Of course, as Linda Chavez notes, the US and Hezbollah go 'way back, to a time before al-Qaeda.

What shall we call the war? James Lileks considers the possibilities, with a little help from Howard Dean, who is just being Howard Dean on this subject, too.

Mike Gallagher describes spoiled American brats who don't think the government is evacuating them from Beirut fast enough.

Paul Greenberg's commentary here is not fun to read, but is insightful.

Mona Charen marvels at calls for Middle East cease fire.

If you're feeling genuinely philosophical, you might enjoy Michael Walzer's attempt to measure the current Middle East conflict against "just war theory."

National Politics

Writing in The New Republic, Jonathan Chait tries to revive with scattered anecdotes the never-quite-dead, tiresome argument that "President Bush is too dumb to be president." (Smart people are all liberals, right? Not!)

The left needs more Liebermans, not less -- or so I would gather from Jack Kelly's description of the stakes in a Connecticut senatorial primary. Long live "the sin of civility"!

To the Kossacks [hard-left bloggers], Sen. Lieberman compounds the sin of hawkishness with the sin of civility. Though he opposes President Bush on virtually every issue except the war, he doesn't hate Mr. Bush, and does search for grounds for compromise.

Donald Lambro delivers the economic good news, of which this paragraph is a summary:

The government reports that tax revenues are significantly higher than anticipated, cutting the budget deficit much more deeply than was forecast. Unemployment has fallen to a low 4.6 percent after 34 consecutive months of continued job growth. The economy was growing at a blistering 5.6 percent rate in the first quarter, and the U.S. Treasury reports that total worker compensation (including wages and benefits) grew by 7.4 after inflation during the current expansion.

Jonah Goldberg writes of the liberals' unifying idea ("We hate Bush"), the dearth of big ideas on the left, the supposed sins of Joe Lieberman, and the supreme importance (to the left) of caring.

Okay, next strategy: Distort Reagan's presidency so we (as in they) can use it to bash Bush's. Fred Barnes explodes the new myths.

Herman Cain connects the dots between Social Security and illegal immigration.

Matt Towery has an interesting take on which Republicans are losing in primaries and why, and a suggest for Congress: Do something!

What does it mean when Senator Hillary Clinton starts agreeing with Mr. Newt? She's running for president, of course. Tom Bevan comments.

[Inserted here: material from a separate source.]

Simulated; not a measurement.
{"title": "The resistivity that dilute Cl adds to Ni2Al3", "method": "Plane-wave PAW DFT, at 570 eV with a Fermi–Dirac smearing of 0.1 eV. In a small cell of 90 sites, r²SCAN relaxed each defect from one or more shaken starts with no symmetry, and the lowest end was searched for lower electronic and magnetic states in each functional but LAK, which is run without spin, and only where r²SCAN finds no moment. A moment that gains under 0.01 eV is dropped. That form, and up to two within 0.2 eV of it, were then relaxed with their symmetry held in a large cell of 180 sites at the crystal's own lattice, which chose between them. The resistivity is that of a lone defect in the infinite metal, to all orders in the large cell's self-consistent potential (on 3×3×3 k-points), and is averaged over its equivalent sites and orientations. One at.% is one defect for each 100 of the crystal's atoms. PBEsol, RPBE and LAK take the same structure, scaled to their own volume of the crystal. It's the cold, dilute limit, with no phonons, clusters or Kondo effect, and with no spin–orbit coupling unless that is named.", "our tests": "In our r²SCAN tests on about ten symmetric defects in six good metals, a denser mesh or a smearing of 0.04 eV changed the resistivity by at most 2%, and a cell of half the size by at most 4% (or 5% for one very weak scatterer). On 28 impurities' places, about twice as many fresh starts of the same kinds found nothing lower by more than about 0.01 eV. The functionals' spread is no bound on the error.", "lab check": "This method passed its lab check on elemental metals. The main method differed from the measured residual resistivities of 67 solutes and vacancies, in 12 elemental metals, by 30% on average, where our limit for passing is 35%. The 6 vacancies were off by a factor of 1.6 on average (5 too high), and the 12 solutes in cobalt by a factor of 1.6 on average (11 too low). The worst was a magnetic solute, too low by a factor of 4.9 in r²SCAN, but within a quarter in three other functionals. The main method differed from 6 less certain values, among them Ru's only two, by a factor of 2.3 on average. We found no measurement for Rh, Ir or a compound.", "host": {"formula": "Ni2Al3", "structure": "D513", "space group": "P-3m1 (164)", "a, b and c in r²SCAN, Å": [4.006, 4.006, 4.866]}, "defects": [{"defect": "Cl begun between the sites, with a host atom displaced", "the added resistivity in the dilute limit, in µΩ·cm per at.%, as a mean over directions": {"r²SCAN": 38.5, "PBEsol": 37.4, "RPBE": 37.1, "LAK": 38.7}, "the methods' range, as % of their mean": 4, "that resistivity along each axis, in r²SCAN": {"a": 31.3, "c": 52.9}, "that resistivity from the small cell, in r²SCAN": {"relaxed": 38.1}, "the relaxed defect, in r²SCAN": {"nearest atoms' distances from it, Å (and those of their sites in the perfect crystal)": ["1 Al at 2.16 (1.85)", "1 Al at 2.29 (1.82)", "2 Al at 2.69 (2.52)"], "largest move of a host atom, Å": 3.04, "swelling of the crystal at a fixed number of sites, Å³, from the stress": 16.1, "Bader charge, e": -1.16, "host atoms' median Bader charges, e": {"Ni": -2.76}}, "search": {"starts": 8, "of which ended in this form": 1, "next lowest ends, in r²SCAN": [{"eV higher, in the small cell": 0.69, "nearest atoms": {"Al": 2, "Ni": 2}, "shortest distance, Å": 2.23}, {"eV higher, in the small cell": 0.8, "nearest atoms": {"Ni": 2, "Al": 2}, "shortest distance, Å": 2.23}]}, "doubts": ["Some of these results are doubtful; see the notes after them."], "notes_on_the_results": {"doubts": ["A host atom has moved 3.04 Å from its site, so the name says only how the defect began, and the method is less reliable for it."]}}, {"defect": "Cl on the Al site 1a", "the added resistivity in the dilute limit, in µΩ·cm per at.%, as a mean over directions": {"r²SCAN": 20.3, "PBEsol": 20.5, "RPBE": 20.8, "LAK": 19.5}, "the methods' range, as % of their mean": 6, "that resistivity along each axis, in r²SCAN": {"a": 14.6, "c": 31.9}, "that resistivity from the small cell, in r²SCAN": {"relaxed": 20.3, "with the host's atoms left on their sites": 20.6}, "the relaxed defect, in r²SCAN": {"nearest atoms' distances from it, Å (and those of their sites in the perfect crystal)": ["3 Ni at 2.35 (2.35)", "3 Ni at 2.55 (2.52)", "3 Al at 2.85 (2.72)"], "largest move of a host atom, Å": 0.13, "distance from the site's middle, Å": 0.28, "swelling of the crystal at a fixed number of sites, Å³, from the stress": 4.6, "Bader charge, e": -0.67, "host atoms' median Bader charges, e": {"Ni": -2.75}}, "search": {"starts": 2, "of which ended in this form": 2}}, {"defect": "Cl on the Al site 2d", "the added resistivity in the dilute limit, in µΩ·cm per at.%, as a mean over directions": {"r²SCAN": 27.8, "PBEsol": 25.5, "RPBE": 26.3, "LAK": 29.9}, "the methods' range, as % of their mean": 16, "that resistivity along each axis, in r²SCAN": {"a": 22.7, "c": 37.8}, "that resistivity from the small cell, in r²SCAN": {"relaxed": 27.6, "with the host's atoms left on their sites": 28.5}, "the relaxed defect, in r²SCAN": {"nearest atoms' distances from it, Å (and those of their sites in the perfect crystal)": ["1 Ni at 2.20 (2.09)", "1 Ni at 2.37 (2.36)", "1 Al at 2.39 (2.15)", "1 Al at 2.73 (2.62)"], "largest move of a host atom, Å": 0.24, "distance from the site's middle, Å": 0.63, "swelling of the crystal at a fixed number of sites, Å³, from the stress": 7.0, "Bader charge, e": -0.81, "host atoms' median Bader charges, e": {"Ni": -2.75}}, "search": {"starts": 2, "of which ended in this form": 2}}, {"defect": "Cl bound to a vacancy on the Ni site", "the added resistivity in the dilute limit, in µΩ·cm per at.%, as a mean over directions": {"r²SCAN": 28.3, "PBEsol": 28.9, "RPBE": 28.7, "LAK": 30.6}, "the methods' range, as % of their mean": 8, "that resistivity along each axis, in r²SCAN": {"a": 23.8, "c": 37.4}, "that resistivity from the small cell, in r²SCAN": {"relaxed": 28.4, "with the host's atoms left on their sites": 30.1}, "the relaxed defect, in r²SCAN": {"nearest atoms' distances from it, Å (and those of their sites in the perfect crystal)": ["1 Al at 2.12 (1.75)", "3 Al at 2.60 (2.33)"], "largest move of a host atom, Å": 0.37, "distance from the site's middle, Å": 0.7, "swelling of the crystal at a fixed number of sites, Å³, from the stress": 14.0, "Bader charge, e": -1.18, "host atoms' median Bader charges, e": {"Ni": -2.76}}, "search": {"starts": 2, "of which ended in this form": 2}}], "where it sits": {"about": "Each place's energy over the lowest one's, in eV, with any host atom that it replaces returned to the crystal. Vibrations are left out, and this doesn't say how much dissolves. They depend on the host's chemical potentials, and are given at the two outer bounds, where one of its own point defects costs nothing. A compound that forms a second phase first can stop an eV or more short of either. A functional is left out if those defects lack it, or if in it they would form by themselves. A place that is lowest at both bounds is lowest at any composition, and otherwise these don't settle it.", "at the bound that is rich in Ni": {"begun between the sites, with a host atom displaced": {"r²SCAN": 0.13, "PBEsol": 0.08, "RPBE": 0.08}, "on the Al site 1a": {"r²SCAN": 0.68, "PBEsol": 0.65, "RPBE": 0.69}, "on the Al site 2d": {"r²SCAN": 0.31, "PBEsol": 0.35, "RPBE": 0.29}, "bound to a vacancy on the Ni site": {"r²SCAN": 0.0, "PBEsol": 0.0, "RPBE": 0.0}}, "at the bound that is rich in Al": {"begun between the sites, with a host atom displaced": {"r²SCAN": 1.11, "PBEsol": 1.0, "RPBE": 0.98}, "on the Al site 1a": {"r²SCAN": 2.31, "PBEsol": 2.17, "RPBE": 2.18}, "on the Al site 2d": {"r²SCAN": 1.95, "PBEsol": 1.87, "RPBE": 1.78}, "bound to a vacancy on the Ni site": {"r²SCAN": 0.0, "PBEsol": 0.0, "RPBE": 0.0}}, "halfway between those": {"begun between the sites, with a host atom displaced": {"r²SCAN": 0.62, "PBEsol": 0.54, "RPBE": 0.53}, "on the Al site 1a": {"r²SCAN": 1.49, "PBEsol": 1.41, "RPBE": 1.43}, "on the Al site 2d": {"r²SCAN": 1.13, "PBEsol": 1.11, "RPBE": 1.04}, "bound to a vacancy on the Ni site": {"r²SCAN": 0.0, "PBEsol": 0.0, "RPBE": 0.0}}}, "series": ["The resistivity of Cl between the sites in conductors for wiring", "The resistivity of foreign atoms between the sites of Ni2Al3", "The resistivity of Cl in place of an atom in conductors for wiring", "The resistivity of foreign atoms on the Al site 1a of Ni2Al3", "The resistivity of foreign atoms on the Al site 2d of Ni2Al3", "The resistivity of foreign atoms on the Ni site of Ni2Al3"], "structures, in r²SCAN": {"crystal": {"primitive vectors, Å": [[4.0062, 0.0, 0.0], [-2.0031, 3.4695, 0.0], [0.0, 0.0, 4.866]], "atoms, Å": ["Al 0 0 0", "Al 0 2.313 3.1547", "Al 2.0031 1.1565 1.7113", "Ni 0 2.313 0.7111", "Ni 2.0031 1.1565 4.1549"], "supercell, in primitive vectors": [[0, 0, 3], [2, 4, 1], [-2, 2, -1]]}, "Cl begun between the sites, with a host atom displaced": {"place in the crystal, Å": [-0.452, 2.052, 1.384], "nearest atoms, from there": ["Cl 0 0 0", "Al 0.516 0.298 2.075", "Al -1.951 -1.126 0.399", "Al 0.443 -2.099 -1.626", "Al -1.596 1.433 -1.626", "Al 2.619 -0.966 0.327", "Al 0.473 2.751 0.327", "Ni -1.641 -0.947 -2.172", "Al 0.458 0.265 -3.079", "Al 2.414 1.394 -1.477", "Ni 2.565 1.481 1.146", "Ni -1.584 -0.914 2.824", "Ni 2.49 -0.933 -2.133", "Ni 0.437 2.623 -2.133", "Ni -1.563 -3.206 -0.702", "Ni -3.558 0.249 -0.702", "Ni 2.481 -0.851 2.756", "Ni 0.504 2.574 2.756", "Al -1.527 -3.272 1.8", "Al -3.597 0.314 1.8", "Ni -1.523 3.683 -0.681", "Ni 2.428 -3.16 -0.681", "Al 0.448 -2.057 3.505", "Al -1.558 1.416 3.505", "Ni 0.439 0.253 4.322", "Al -3.541 2.562 0.306", "Al 0.448 -4.348 0.306"]}, "Cl on the Al site 1a": {"place in the crystal, Å": [0.0, 0.0, 0.0], "nearest atoms, from there": ["Cl 0 0 0.277", "Ni 0 2.313 0.711", "Ni 2.003 -1.156 0.711", "Ni -2.003 -1.156 0.711", "Ni 2.033 1.174 -0.724", "Ni 0 -2.347 -0.724", "Ni -2.033 1.174 -0.724", "Al 0 2.375 -1.748", "Al 2.057 -1.188 -1.748", "Al -2.057 -1.188 -1.748", "Al 2.108 1.217 1.751", "Al 0 -2.434 1.751", "Al -2.108 1.217 1.751", "Al 1.988 1.148 -3.154", "Al 0 -2.295 -3.154", "Al -1.988 1.148 -3.154", "Al 0 2.306 3.157", "Al 1.997 -1.153 3.157", "Al -1.997 -1.153 3.157", "Al 4.013 0.002 -0.004", "Al 2.008 3.474 -0.004", "Al -2.008 3.474 -0.004", "Al 2.005 -3.476 -0.004", "Al -2.005 -3.476 -0.004", "Al -4.013 0.002 -0.004"]}, "Cl on the Al site 2d": {"place in the crystal, Å": [0.0, 2.313, 3.155], "nearest atoms, from there": ["Cl 0.204 0.437 -0.411", "Ni -0.004 -0.005 2.461", "Ni 0.002 2.332 1.001", "Ni -0.013 -0.007 -2.558", "Ni 2.076 -1.202 1.039", "Ni -2.077 -1.204 1.043", "Al -2.051 -1.2 -1.432", "Al 2.095 -1.229 -1.45", "Al -0.006 -2.298 1.68", "Al -2.023 1.132 1.768", "Al -0.001 2.552 -1.496", "Al 2.031 1.146 1.843", "Al 0.002 -2.321 -3.161", "Al -2.014 1.172 -3.204", "Al 2.016 1.173 -3.233", "Al -3.991 -0.001 0.01", "Al -1.997 -3.47 0.01", "Al 4.006 0.002 0.01", "Al 1.993 -3.477 0.01", "Al -2.04 3.49 0.005", "Al 2.046 3.508 0.005", "Al -0.007 2.314 3.427", "Al 2 -1.177 3.437", "Al -2.008 -1.172 3.435", "Ni -2.003 -1.154 -3.859", "Ni 2.006 -1.154 -3.863", "Ni 0.001 2.33 -3.882"]}, "Cl bound to a vacancy on the Ni site": {"place in the crystal, Å": [0.0, 2.313, 0.711], "nearest atoms, from there": ["Cl 0 0 0.697", "Al 0 0 -2.412", "Al 2.035 1.175 -0.939", "Al 0 -2.35 -0.939", "Al -2.035 1.175 -0.939", "Al 2.229 -1.287 1.029", "Al 0 2.574 1.029", "Al -2.229 -1.287 1.029", "Ni 2.058 -1.188 -1.464", "Ni 0 2.376 -1.464", "Ni -2.058 -1.188 -1.464", "Al 0 0 2.818", "Ni 3.966 0 -0.013", "Ni 1.983 3.434 -0.013", "Ni -1.983 3.434 -0.013", "Ni 1.983 -3.435 -0.013", "Ni -1.983 -3.435 -0.013", "Ni -3.966 0 -0.013", "Ni 2.018 -1.165 3.466", "Ni 0 2.33 3.466", "Ni -2.018 -1.165 3.466", "Al 2.004 -1.157 -3.87", "Al 0 2.314 -3.87", "Al -2.004 -1.157 -3.87"]}}, "run_times": ["r²SCAN relaxation of the perfect crystal (5 atoms): 13 s on 8 vCPUs (AMD EPYC).", "r²SCAN relaxations from several starts, without symmetry, in the DFT code, 4 runs (90 to 91 atoms): 916 to 2,886 s each on 16 vCPUs (Intel Xeon, Intel Xeon 6975P-C).", "r²SCAN search for lower electronic states in the DFT code, 4 runs (90 to 91 atoms): 409 to 1,085 s each on 16 vCPUs (Intel Xeon, Intel Xeon 6975P-C).", "PBEsol stresses of the perfect crystal, for its volume, in the DFT code (5 atoms): 15 s on 8 vCPUs (AMD EPYC).", "PBEsol search for lower electronic states in the DFT code, 4 runs (90 to 91 atoms): 198 to 300 s each on 16 vCPUs (AMD EPYC, Intel Xeon, Intel Xeon 6975P-C).", "RPBE stresses of the perfect crystal, for its volume, in the DFT code (5 atoms): 14 s on 8 vCPUs (AMD EPYC).", "RPBE search for lower electronic states in the DFT code, 4 runs (90 to 91 atoms): 106 to 432 s each on 16 vCPUs (AMD EPYC, AMD EPYC 9755, AMD EPYC 9R45).", "r²SCAN relaxation, 4 runs (180 to 181 atoms): 178 to 543 s each on 16 vCPUs (Intel Xeon, Intel Xeon 6975P-C).", "r²SCAN residual resistivity in the DFT code, 11 runs (90 to 181 atoms): 123 to 1,080 s each on 16 vCPUs (AMD EPYC 9R45, Intel Xeon, Intel Xeon 6975P-C, Intel Xeon Platinum 8259CL, Intel Xeon Platinum 8488C).", "PBEsol residual resistivity in the DFT code, 4 runs (180 to 181 atoms): 147 to 575 s each on 16 vCPUs (AMD EPYC, Intel Xeon, Intel Xeon 6975P-C).", "RPBE residual resistivity in the DFT code, 4 runs (180 to 181 atoms): 229 to 590 s each on 16 vCPUs (Intel Xeon, Intel Xeon 6975P-C).", "LAK stresses of the perfect crystal, for its volume, in the DFT code (5 atoms): 19 s on 8 vCPUs (AMD EPYC).", "LAK residual resistivity in the DFT code, 4 runs (180 to 181 atoms): 312 to 894 s each on 16 vCPUs (AMD EPYC 9755, Intel Xeon 6975P-C).", "r²SCAN single point on the perfect supercell in the DFT code, 2 runs (90 to 180 atoms): 17 to 19 s each on 16 vCPUs (AMD EPYC).", "PBEsol single point on the perfect supercell in the DFT code (180 atoms): 18 s on 16 vCPUs (AMD EPYC).", "RPBE single point on the perfect supercell in the DFT code (180 atoms): 15 s on 16 vCPUs (AMD EPYC).", "r²SCAN stresses of the perfect crystal, for its volume, in the DFT code (5 atoms): 42 s on 8 vCPUs (Intel Xeon)."]}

If you're watching Connecticut's Senate race, you'll want to read Jason Zengerle on Joe Lieberman.

Education

Thomas Sowell's piece may not appear to be about education, but it is. It would be under "Favorites" above if that category were not already too crowded.

Morton Kondracke explains some optimism that reason may eventually prevail in the public schools.

Is it possible that Burt Prelutsky's commentary on conspiracy theorists is about education, too? (Perhaps, if one lacks real knowledge, one will invent or believe almost anything in its place?) Maybe it's a stretch, but that's where I'm putting it.

Men, women, college, slackers, fireballs, video games, lowered expectations . . . You figure it out. Maybe Betsy Hart can help.

Economics

See also "Favorites" above.

Is it "smart growth"? Thomas Sowell wonders.

No, we're not running out of oil. Walter Williams explains . . . again.

These Might Be About the Culture

Suzanne Fields tells of a fellow named Terry Lundgren, who wants to revive the downtown department store, and she remembers why that might be a desirable and attractive thing.

Greg Crosby mourns the mediocritization of the Ritz.

American Fork and Thereabouts

Barbara Christiansen writes about an upcoming tax increase in American Fork and related hearings.

It is pretty obvious, wasn't it, that American Fork isn't shrinking? Matt Canham reports briefly on a political battle over statistics.

Caleb Warnock reports on a long-overdue good idea that might finally be happening: a county-wide, or at least nort-county-wide library system.